WHAT YOU HAVE TO DO:
Could you set down all of the data again, exactly as it stands?

*** Begin section ***

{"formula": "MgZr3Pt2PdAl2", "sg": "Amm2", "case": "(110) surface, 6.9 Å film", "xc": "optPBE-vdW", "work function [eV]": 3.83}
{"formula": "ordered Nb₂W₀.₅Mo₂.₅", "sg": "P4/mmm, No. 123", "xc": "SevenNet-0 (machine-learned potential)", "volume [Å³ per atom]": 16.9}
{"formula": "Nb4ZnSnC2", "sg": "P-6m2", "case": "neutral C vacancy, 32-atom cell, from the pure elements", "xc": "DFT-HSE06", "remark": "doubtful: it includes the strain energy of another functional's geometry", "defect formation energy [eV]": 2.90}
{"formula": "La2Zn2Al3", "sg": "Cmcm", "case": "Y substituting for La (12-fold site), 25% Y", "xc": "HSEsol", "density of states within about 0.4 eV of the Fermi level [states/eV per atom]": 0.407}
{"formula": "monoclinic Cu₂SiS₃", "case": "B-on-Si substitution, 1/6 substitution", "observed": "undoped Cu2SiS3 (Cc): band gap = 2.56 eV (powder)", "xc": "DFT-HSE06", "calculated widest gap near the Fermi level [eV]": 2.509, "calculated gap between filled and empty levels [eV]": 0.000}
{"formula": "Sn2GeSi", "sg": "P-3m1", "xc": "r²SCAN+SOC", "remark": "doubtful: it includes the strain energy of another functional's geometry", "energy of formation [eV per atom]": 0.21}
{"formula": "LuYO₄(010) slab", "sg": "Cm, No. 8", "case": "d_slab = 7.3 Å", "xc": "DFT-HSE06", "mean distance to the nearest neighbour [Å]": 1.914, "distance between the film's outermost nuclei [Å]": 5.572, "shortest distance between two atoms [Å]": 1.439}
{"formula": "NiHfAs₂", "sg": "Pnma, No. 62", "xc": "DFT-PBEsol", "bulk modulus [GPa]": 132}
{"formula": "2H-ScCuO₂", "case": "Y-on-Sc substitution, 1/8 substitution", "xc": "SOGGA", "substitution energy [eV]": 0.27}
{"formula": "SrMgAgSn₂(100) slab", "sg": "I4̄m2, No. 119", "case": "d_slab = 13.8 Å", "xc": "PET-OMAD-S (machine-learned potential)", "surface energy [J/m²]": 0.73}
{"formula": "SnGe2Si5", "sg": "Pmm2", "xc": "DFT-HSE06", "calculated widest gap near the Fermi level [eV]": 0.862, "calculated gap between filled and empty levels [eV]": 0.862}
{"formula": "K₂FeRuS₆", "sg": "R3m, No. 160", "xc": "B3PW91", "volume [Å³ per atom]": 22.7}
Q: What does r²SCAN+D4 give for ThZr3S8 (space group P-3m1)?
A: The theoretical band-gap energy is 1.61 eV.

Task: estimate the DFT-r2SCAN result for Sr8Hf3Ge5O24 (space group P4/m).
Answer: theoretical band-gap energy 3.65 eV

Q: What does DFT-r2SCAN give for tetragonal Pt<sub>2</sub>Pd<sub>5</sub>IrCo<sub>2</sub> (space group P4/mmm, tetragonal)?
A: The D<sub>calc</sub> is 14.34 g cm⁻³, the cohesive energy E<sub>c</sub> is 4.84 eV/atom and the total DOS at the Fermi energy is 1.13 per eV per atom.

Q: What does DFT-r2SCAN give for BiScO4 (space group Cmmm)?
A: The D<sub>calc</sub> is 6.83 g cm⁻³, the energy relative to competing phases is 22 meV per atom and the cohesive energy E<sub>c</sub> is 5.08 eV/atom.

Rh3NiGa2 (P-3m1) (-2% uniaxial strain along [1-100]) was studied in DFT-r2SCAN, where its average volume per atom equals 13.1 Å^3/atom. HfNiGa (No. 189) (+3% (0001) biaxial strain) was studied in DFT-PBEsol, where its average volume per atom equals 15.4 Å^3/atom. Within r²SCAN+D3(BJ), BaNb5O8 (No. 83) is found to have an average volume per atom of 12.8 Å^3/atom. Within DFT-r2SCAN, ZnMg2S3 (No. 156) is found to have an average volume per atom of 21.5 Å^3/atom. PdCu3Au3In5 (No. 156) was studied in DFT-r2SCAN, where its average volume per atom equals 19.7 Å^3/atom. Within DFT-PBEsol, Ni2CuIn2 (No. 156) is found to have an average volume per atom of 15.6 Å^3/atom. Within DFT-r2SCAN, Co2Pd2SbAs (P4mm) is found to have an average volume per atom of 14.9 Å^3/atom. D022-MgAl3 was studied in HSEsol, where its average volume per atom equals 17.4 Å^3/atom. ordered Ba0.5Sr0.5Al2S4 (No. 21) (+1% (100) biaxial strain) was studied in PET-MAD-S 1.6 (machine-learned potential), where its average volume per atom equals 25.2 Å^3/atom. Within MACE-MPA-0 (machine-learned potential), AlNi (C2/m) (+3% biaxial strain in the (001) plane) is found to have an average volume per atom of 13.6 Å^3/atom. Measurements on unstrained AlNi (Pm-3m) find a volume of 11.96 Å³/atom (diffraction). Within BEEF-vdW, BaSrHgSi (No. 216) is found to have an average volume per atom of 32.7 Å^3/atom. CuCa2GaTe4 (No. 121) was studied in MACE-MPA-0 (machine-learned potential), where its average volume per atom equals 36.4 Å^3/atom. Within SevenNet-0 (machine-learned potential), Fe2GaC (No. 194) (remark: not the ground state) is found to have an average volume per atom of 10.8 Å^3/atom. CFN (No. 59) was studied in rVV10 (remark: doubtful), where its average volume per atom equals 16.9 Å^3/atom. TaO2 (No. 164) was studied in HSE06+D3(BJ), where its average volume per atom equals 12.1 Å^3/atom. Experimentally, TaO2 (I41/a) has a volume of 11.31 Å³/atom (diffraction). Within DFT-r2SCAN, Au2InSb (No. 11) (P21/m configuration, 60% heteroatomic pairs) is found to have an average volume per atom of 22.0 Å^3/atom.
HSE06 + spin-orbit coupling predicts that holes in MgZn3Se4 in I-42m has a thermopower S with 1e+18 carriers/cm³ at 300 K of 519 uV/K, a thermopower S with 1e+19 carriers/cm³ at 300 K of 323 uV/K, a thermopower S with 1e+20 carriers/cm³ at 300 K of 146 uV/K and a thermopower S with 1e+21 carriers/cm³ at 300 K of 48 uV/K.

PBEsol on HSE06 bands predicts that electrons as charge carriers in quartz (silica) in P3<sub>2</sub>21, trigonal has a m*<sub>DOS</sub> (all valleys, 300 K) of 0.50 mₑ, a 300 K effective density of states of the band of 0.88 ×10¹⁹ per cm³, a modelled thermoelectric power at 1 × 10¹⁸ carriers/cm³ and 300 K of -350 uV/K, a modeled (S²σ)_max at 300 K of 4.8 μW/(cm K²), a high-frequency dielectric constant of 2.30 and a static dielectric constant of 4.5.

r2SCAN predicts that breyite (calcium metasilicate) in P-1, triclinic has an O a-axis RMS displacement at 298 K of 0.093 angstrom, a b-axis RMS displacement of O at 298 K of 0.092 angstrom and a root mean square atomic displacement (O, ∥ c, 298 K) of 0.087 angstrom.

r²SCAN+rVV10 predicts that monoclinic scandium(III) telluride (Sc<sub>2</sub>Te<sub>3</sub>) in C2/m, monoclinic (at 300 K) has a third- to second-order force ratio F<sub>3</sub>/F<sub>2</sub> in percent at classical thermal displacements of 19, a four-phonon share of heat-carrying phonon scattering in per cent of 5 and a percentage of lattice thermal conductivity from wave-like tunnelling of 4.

*** End section ***

TASK RESPONSE:
{"formula": "MgZr3Pt2PdAl2", "sg": "Amm2", "case": "(110) surface, 6.9 Å film", "xc": "optPBE-vdW", "work function [eV]": 3.83}
{"formula": "ordered Nb₂W₀.₅Mo₂.₅", "sg": "P4/mmm, No. 123", "xc": "SevenNet-0 (machine-learned potential)", "volume [Å³ per atom]": 16.9}
{"formula": "Nb4ZnSnC2", "sg": "P-6m2", "case": "neutral C vacancy, 32-atom cell, from the pure elements", "xc": "DFT-HSE06", "remark": "doubtful: it includes the strain energy of another functional's geometry", "defect formation energy [eV]": 2.90}
{"formula": "La2Zn2Al3", "sg": "Cmcm", "case": "Y substituting for La (12-fold site), 25% Y", "xc": "HSEsol", "density of states within about 0.4 eV of the Fermi level [states/eV per atom]": 0.407}
{"formula": "monoclinic Cu₂SiS₃", "case": "B-on-Si substitution, 1/6 substitution", "observed": "undoped Cu2SiS3 (Cc): band gap = 2.56 eV (powder)", "xc": "DFT-HSE06", "calculated widest gap near the Fermi level [eV]": 2.509, "calculated gap between filled and empty levels [eV]": 0.000}
{"formula": "Sn2GeSi", "sg": "P-3m1", "xc": "r²SCAN+SOC", "remark": "doubtful: it includes the strain energy of another functional's geometry", "energy of formation [eV per atom]": 0.21}
{"formula": "LuYO₄(010) slab", "sg": "Cm, No. 8", "case": "d_slab = 7.3 Å", "xc": "DFT-HSE06", "mean distance to the nearest neighbour [Å]": 1.914, "distance between the film's outermost nuclei [Å]": 5.572, "shortest distance between two atoms [Å]": 1.439}
{"formula": "NiHfAs₂", "sg": "Pnma, No. 62", "xc": "DFT-PBEsol", "bulk modulus [GPa]": 132}
{"formula": "2H-ScCuO₂", "case": "Y-on-Sc substitution, 1/8 substitution", "xc": "SOGGA", "substitution energy [eV]": 0.27}
{"formula": "SrMgAgSn₂(100) slab", "sg": "I4̄m2, No. 119", "case": "d_slab = 13.8 Å", "xc": "PET-OMAD-S (machine-learned potential)", "surface energy [J/m²]": 0.73}
{"formula": "SnGe2Si5", "sg": "Pmm2", "xc": "DFT-HSE06", "calculated widest gap near the Fermi level [eV]": 0.862, "calculated gap between filled and empty levels [eV]": 0.862}
{"formula": "K₂FeRuS₆", "sg": "R3m, No. 160", "xc": "B3PW91", "volume [Å³ per atom]": 22.7}
Q: What does r²SCAN+D4 give for ThZr3S8 (space group P-3m1)?
A: The theoretical band-gap energy is 1.61 eV.

Task: estimate the DFT-r2SCAN result for Sr8Hf3Ge5O24 (space group P4/m).
Answer: theoretical band-gap energy 3.65 eV

Q: What does DFT-r2SCAN give for tetragonal Pt<sub>2</sub>Pd<sub>5</sub>IrCo<sub>2</sub> (space group P4/mmm, tetragonal)?
A: The D<sub>calc</sub> is 14.34 g cm⁻³, the cohesive energy E<sub>c</sub> is 4.84 eV/atom and the total DOS at the Fermi energy is 1.13 per eV per atom.

Q: What does DFT-r2SCAN give for BiScO4 (space group Cmmm)?
A: The D<sub>calc</sub> is 6.83 g cm⁻³, the energy relative to competing phases is 22 meV per atom and the cohesive energy E<sub>c</sub> is 5.08 eV/atom.

Rh3NiGa2 (P-3m1) (-2% uniaxial strain along [1-100]) was studied in DFT-r2SCAN, where its average volume per atom equals 13.1 Å^3/atom. HfNiGa (No. 189) (+3% (0001) biaxial strain) was studied in DFT-PBEsol, where its average volume per atom equals 15.4 Å^3/atom. Within r²SCAN+D3(BJ), BaNb5O8 (No. 83) is found to have an average volume per atom of 12.8 Å^3/atom. Within DFT-r2SCAN, ZnMg2S3 (No. 156) is found to have an average volume per atom of 21.5 Å^3/atom. PdCu3Au3In5 (No. 156) was studied in DFT-r2SCAN, where its average volume per atom equals 19.7 Å^3/atom. Within DFT-PBEsol, Ni2CuIn2 (No. 156) is found to have an average volume per atom of 15.6 Å^3/atom. Within DFT-r2SCAN, Co2Pd2SbAs (P4mm) is found to have an average volume per atom of 14.9 Å^3/atom. D022-MgAl3 was studied in HSEsol, where its average volume per atom equals 17.4 Å^3/atom. ordered Ba0.5Sr0.5Al2S4 (No. 21) (+1% (100) biaxial strain) was studied in PET-MAD-S 1.6 (machine-learned potential), where its average volume per atom equals 25.2 Å^3/atom. Within MACE-MPA-0 (machine-learned potential), AlNi (C2/m) (+3% biaxial strain in the (001) plane) is found to have an average volume per atom of 13.6 Å^3/atom. Measurements on unstrained AlNi (Pm-3m) find a volume of 11.96 Å³/atom (diffraction). Within BEEF-vdW, BaSrHgSi (No. 216) is found to have an average volume per atom of 32.7 Å^3/atom. CuCa2GaTe4 (No. 121) was studied in MACE-MPA-0 (machine-learned potential), where its average volume per atom equals 36.4 Å^3/atom. Within SevenNet-0 (machine-learned potential), Fe2GaC (No. 194) (remark: not the ground state) is found to have an average volume per atom of 10.8 Å^3/atom. CFN (No. 59) was studied in rVV10 (remark: doubtful), where its average volume per atom equals 16.9 Å^3/atom. TaO2 (No. 164) was studied in HSE06+D3(BJ), where its average volume per atom equals 12.1 Å^3/atom. Experimentally, TaO2 (I41/a) has a volume of 11.31 Å³/atom (diffraction). Within DFT-r2SCAN, Au2InSb (No. 11) (P21/m configuration, 60% heteroatomic pairs) is found to have an average volume per atom of 22.0 Å^3/atom.
HSE06 + spin-orbit coupling predicts that holes in MgZn3Se4 in I-42m has a thermopower S with 1e+18 carriers/cm³ at 300 K of 519 uV/K, a thermopower S with 1e+19 carriers/cm³ at 300 K of 323 uV/K, a thermopower S with 1e+20 carriers/cm³ at 300 K of 146 uV/K and a thermopower S with 1e+21 carriers/cm³ at 300 K of 48 uV/K.

PBEsol on HSE06 bands predicts that electrons as charge carriers in quartz (silica) in P3<sub>2</sub>21, trigonal has a m*<sub>DOS</sub> (all valleys, 300 K) of 0.50 mₑ, a 300 K effective density of states of the band of 0.88 ×10¹⁹ per cm³, a modelled thermoelectric power at 1 × 10¹⁸ carriers/cm³ and 300 K of -350 uV/K, a modeled (S²σ)_max at 300 K of 4.8 μW/(cm K²), a high-frequency dielectric constant of 2.30 and a static dielectric constant of 4.5.

r2SCAN predicts that breyite (calcium metasilicate) in P-1, triclinic has an O a-axis RMS displacement at 298 K of 0.093 angstrom, a b-axis RMS displacement of O at 298 K of 0.092 angstrom and a root mean square atomic displacement (O, ∥ c, 298 K) of 0.087 angstrom.

r²SCAN+rVV10 predicts that monoclinic scandium(III) telluride (Sc<sub>2</sub>Te<sub>3</sub>) in C2/m, monoclinic (at 300 K) has a third- to second-order force ratio F<sub>3</sub>/F<sub>2</sub> in percent at classical thermal displacements of 19, a four-phonon share of heat-carrying phonon scattering in per cent of 5 and a percentage of lattice thermal conductivity from wave-like tunnelling of 4.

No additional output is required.